Our original plan was to wait until we were down to 1 cockerel and the two (maybe 3 at a push)  dinner girls we wanted to keep to extend our breeding flock,  and then to let them all free range together giving everone the choice of four coops and a shed to sleep in.

The Chicken of Fate has made us bring forward part of these arrangements.  Today DH moved the netting which separated the two pens of girls so they could share.      

We had discussed this, and I wasn't too keen originally.  I was concerned that it meant upsetting the status quo for all the dinner chickens, even those that we weren't going to be keeping long term.   If I'm honest, it also makes me a bit....can't think of the word.....squeamish; the physical separation between the Breeders and the Dinners helps me deal with the fate of the dinners,  and I'm not entirely sure how I will cope next time some of them are due to go. 

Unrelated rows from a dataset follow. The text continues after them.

Compound; Symmetry; Case; Method; Remark; Result; lab value
Ga2MnWO8; Cmmm; -; r²SCAN; doubtful; hole conductivity effective mass (directional harmonic mean) 2.851 m0; -
Ag₂CdSiS₃Se; Cm; (0 1 0)-oriented surface, t_film = 7.8 Å; HISS+SOC; -; calculated direct gap Eg,dir 2.939 eV; -
Nb2Se3Te; P-6m2; As substituting for Te, 1 in 6; r2SCAN+D3(BJ); -; "unit cell dimension a 3.495 angstrom; lattice parameter c 26.31 angstrom; mean dopant–neighbour distance over the 3 closest atoms 2.533 angstrom; relative change in volume per atom -0.650 %"; -
Mg2PdSn2; I41/amd; -; PET-OMAD-S (machine-learned potential); without LO-TO splitting; top zone-centre optical mode 259 cm⁻¹; -
In₃Ga₂AlAs₆; Pmm2; Zn-for-Ga substitution (Zn_Ga), sublattice concentration 1/4; HSE; -; "calculated largest gap near EF 0.835 eV; calculated E_gap (HOMO-LUMO) 0.000 eV"; -
CdSnPSb; I2₁2₁2₁; In-for-Sn substitution (In_Sn), sublattice concentration 1/8; PET-OMat-S (machine-learned potential); -; ΔE_sub -0.02 eV; -
ScNbAs; P4/nmm; Mo substituting for Nb, 1 in 8; HSE; -; DOS within ~0.4 eV of EF 0.408 states/eV per atom; -
MgSn₅Te₆; C2/m; -; HSE; -; "calculated largest gap near EF 0.458 eV; calculated E_gap (HOMO-LUMO) 0.458 eV"; -
HfSn₄SSe₉; -; two-dimensional (2D) nanosheet; r²SCAN; doubtful; electron affinity 5.56 eV; -
TiNb₃; Fm3̄m; (1 1 0)-oriented surface, t_film = 13.8 Å; r²SCAN; -; "mean nearest-neighbour (NN) spacing 2.760 angstrom; geometric slab thickness excluding atomic radii 11.51 angstrom; smallest interatomic separation 2.686 angstrom"; -
SrMnSi; P4/nmm; -; r²SCAN; doubtful: it includes the strain energy of another functional's geometry; formation energy from the elements -0.32 eV per atom; -
K₃NiO₂; P4₂/mnm; (1 0 0)-oriented surface, t_film = 9.0 Å; r²SCAN; -; magnetic moment 0.17 μB per atom; -
TiNbWCo9; Amm2; Ir substituting for Co (next to 8 Co, 2 Nb and 2 W), 1 in 18; r²SCAN; -; "unit cell dimension a 3.593 angstrom; lattice parameter b 5.071 angstrom; lattice parameter c 15.23 angstrom; mean dopant–neighbour distance over the 12 closest atoms 2.580 angstrom; relative change in volume per atom 1.935 %"; -
Zn4P2Sb3As3; P1; -; r²SCAN; -; avg. distance from As to its 4 NNs 2.417 angstrom; -
Sr₄Ca₄MgAg₃; P1; -; vdW-DF-cx; doubtful: it includes the strain energy of another functional's geometry; ΔH_mix relative to SrCaAg (C2/m) and SrCaMg (C2/m) 9.807 meV atom⁻¹; -
BaRu₂O₈; C2/m; (1 1 0)-oriented surface, t_film = 14.1 Å; r²SCAN; -; surface formation energy 0.08 J/m2; -
2H-TaS₂; -; -; DFT-LDA; -; DOS within ~0.4 eV of EF 0.640 states/eV per atom; -
TaTcIrAl; F4̄3m; -; rev-vdW-DF2; -; DOS within ~0.2 eV of EF 0.047 states/eV per atom; -
Pd₇SnSb₂; I4/mmm; neutral native Pd interstitial (Pdᵢ), vs. pure elements, 30 atoms/cell; r²SCAN; -; ΔEf -0.24 eV; -
RbNaO; P4/nmm; (1 0 0)-oriented surface, t_film = 4.0 Å; HSE; -; calculated E_gap 1.60 eV; -
In₂Al₃P₃As₂; Cm; (0 1 0)-oriented surface, t_film = 4.0 Å; HSE; -; calculated E_gap 2.65 eV; -
Cd₂Zn₂Se₃Te; Pm; As-for-Se substitution (As_Se) (site 5 of 6), sublattice concentration 1/12; r²SCAN; doubtful; "cell spin magnetic moment 0.333 μ_B; largest single-site spin moment (m_max) 0.109 μ_B"; -
Ta6Ga5; P63/mmc; neutral Ta vacancy (11-fold site), 44-atom cell; r²SCAN; -; "average outward breathing displacement of the defect's nearest neighbours -0.124 angstrom; maximum atomic displacement in the host lattice 0.489 angstrom"; -
thiospinel Lu₂FeS₄; -; Au-for-Fe substitution (Au_Fe), sublattice concentration 1/4; WC; -; "DOS within ~0.4 eV of EF 0.366 states/eV per atom; spin polarisation near the Fermi level -88.44 %; cell spin magnetic moment 12.99 μ_B; largest single-site spin moment (m_max) 3.421 μ_B"; -
Mn3Fe6PdNi2; P4mm; Co substituting for Ni (next to 8 Fe and 4 Mn), 1 in 8; PET-OMat-S (machine-learned potential); -; ΔE_sub 0.01 eV; -
cubic KCdF3; Pm-3m; -; AM05; -; average volume per atom 17.3 Å³/atom; KCdF3 (Pnma): volume 16.13 Å³/atom (diffraction)
ordered Ba₀.₅Sr₀.₂₅Ca₀.₂₅; F4̄3m; (1 1 0)-oriented surface, t_film = 13.3 Å; r2SCAN+SOC; -; surface formation energy 0.38 J/m2; -
SrCaSn₂O₆; Pmn2₁; Na-for-Ca substitution (Na_Ca), sublattice concentration 1/4; GGA-PBEsol; -; ΔE_sub 5.04 eV; -
FeSO4; Pmn21; (100) surface, 11.9 Å film; r²SCAN; "not the ground state; doubtful: the result may have an error that comes from the set-up or the analysis"; largest single-site spin moment (m_max) 3.528 μ_B; -
Sn4As3S; Cmmm; neutral Sn-on-As antisite (site 1 of 2), 32-atom cell, from the pure elements; HSE; doubtful: it includes the strain energy of another functional's geometry; ΔEf 0.89 eV; -
ZrTe₃; P2₁/m; I-for-Te substitution (I_Te) (site 1 of 3), sublattice concentration 1/24; r2SCAN+D3(BJ); -; "unit cell dimension a 5.896 angstrom; lattice parameter b 3.933 angstrom; lattice parameter c 10.23 angstrom; mean dopant–neighbour distance over the 4 closest atoms 3.027 angstrom; relative change in volume per atom 0.388 %"; -
ordered SrS₀.₂Se₀.₈; I4/mmm; -; PET-OMat-S (machine-learned potential); without LO-TO splitting; top zone-centre optical mode 224 cm⁻¹; -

The reason we did it in the end is that it should be easier for the Chicken of Fate.  There will be a fair bit of confusion, and neither side will know that she is new to everyone. It also means she won't have to go through one set of hen-pecking in the Dinner pen,  and then another round of it when we merge the pens.


It's a shame that she will take one of the available places for the Dinner Girls. Still, it's not her fault;  and I'm sure I will love her as much as I love the others. Although not as much as I love Norman. No Allotment chook can ever mean as much to me as she does.